I got arrested (sort of) when I was twelve years old. That summer my cousin, Lewis, and I spent a lot of time driving his go-kart on a dirt road near his house. One day a teenager rode by on a motorcycle and stopped to talk. Just for fun, he and I decided to have a drag race.
I stopped fifty feet into the race because the motorcycle literally left me in the dust. I was surprised when I turned around and saw a police car’s flashing lights. The policeman lived on that road and had been sitting in his patrol car in his driveway talking with his wife for the last hour while we rode up and down the road in front of him. Our five second “race” had apparently interested him enough to leave the driveway and join us.
He “arrested” me, loaded me in the back seat of the squad car and told the motorcyclist to follow. At the police station, he took my fingerprints and “booked” me for drag racing on a city street. The motorcyclist never showed. When I called my father to ask him to pick me up at the police station he laughed, until I assured him it was no joke.
The officer told my father the motorcyclist was his real target (“a licensed driver who should have known better”) but he also wanted to teach me a lesson so, thankfully, no real charges were made. He thought we were “daring him to do something.”

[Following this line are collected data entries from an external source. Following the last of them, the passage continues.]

Estimated by a model fitted to DFT

At the estimated hybrid DFT (HSE06) level, vacancy-assisted diffusion of substitutional Si on O sites in anatase TiO2 (neutral charge state) shows a migration barrier of 2.32 eV.
According to estimated DFT (r2SCAN), vacancy-assisted diffusion of substitutional Nb on B sites in zinc-blende BAs (1+ charge state) has a migration barrier of 4.18 eV.
According to ML-hybrid DFT (HSE06), Bi migration by the vacancy mechanism in SiC (F-43m) (3C, on C's site, paired with a vacancy of C, charge -2) has a migration barrier of 4.67 eV.
According to ML-DFT (r2SCAN), vacancy-assisted diffusion of substitutional Pd on Ge sites in diamond-cubic Ge (neutral charge state) has a migration barrier of 0.94 eV.
At the ML-predicted DFT (r2SCAN) level, migration of the Y interstitial in diamond-cubic Si (1+ charge state) shows a migration barrier of 1.63 eV.
At the ML-estimated DFT (r2SCAN) level, migration of the Sc interstitial in zinc-blende GaAs (3+ charge state) shows a migration barrier of 1.45 eV.
According to estimated DFT (r2SCAN), migration of the Ti interstitial in wurtzite GaN (neutral charge state) has a migration barrier of 1.82 eV.
At the ML-predicted DFT (r2SCAN) level, vacancy-assisted diffusion of substitutional N on Te sites in zinc-blende CdTe (2+ charge state) shows a migration barrier of 1.39 eV.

The officer was successful in teaching me a lesson, but probably not the one he planned. As I rode home in silence with my father, and since this was my first encounter with a policeman, I was sitting there thinking that police officers are apparently stupid jerks. He told his “real target” to follow him to the station, so, the motorcyclist went the other way when given the chance – well, duh. And, I can say “daring” him never crossed my mind since he had been sitting there watching us and never said a word.
Thankfully, since then I have learned great respect for police officers and what they do. And, concerning that particular officer, stories around town and his short career in law enforcement revealed that he apparently was a stupid jerk.
I still shake my head in disbelief when I recall the incident. I’m sure it was and still is against the law to “drag race” on a city street. But all he had to do was get out of his car, tell his wife “excuse me a minute”, walk the 50 feet to where I was sitting on the go-kart and tell me not to do that because it’s illegal. Simple and done – while some 12-year-old grumbling under my breath may have come, no more drag racing would have happened.
So, what’s to learn from the story? One thing is, no matter how slow your vehicle moves, don’t race on a street, especially if there’s a police car sitting there. The other is to consider the phrase that comes to my mind a lot these days – From Ephesians 4:15 – “But speaking the truth in love…”
While the phrase has a much broader context in our following and teaching the Word of God in every situation, it often comes to mind regarding disagreements or the need for correction. And these days there are a multitude of contentious disagreements and much need for correction. But, in those situations, if our unloving focus is that we need to “teach them a lesson”, instead of being a witness for Jesus Christ, we’ll come across as just another stupid jerk.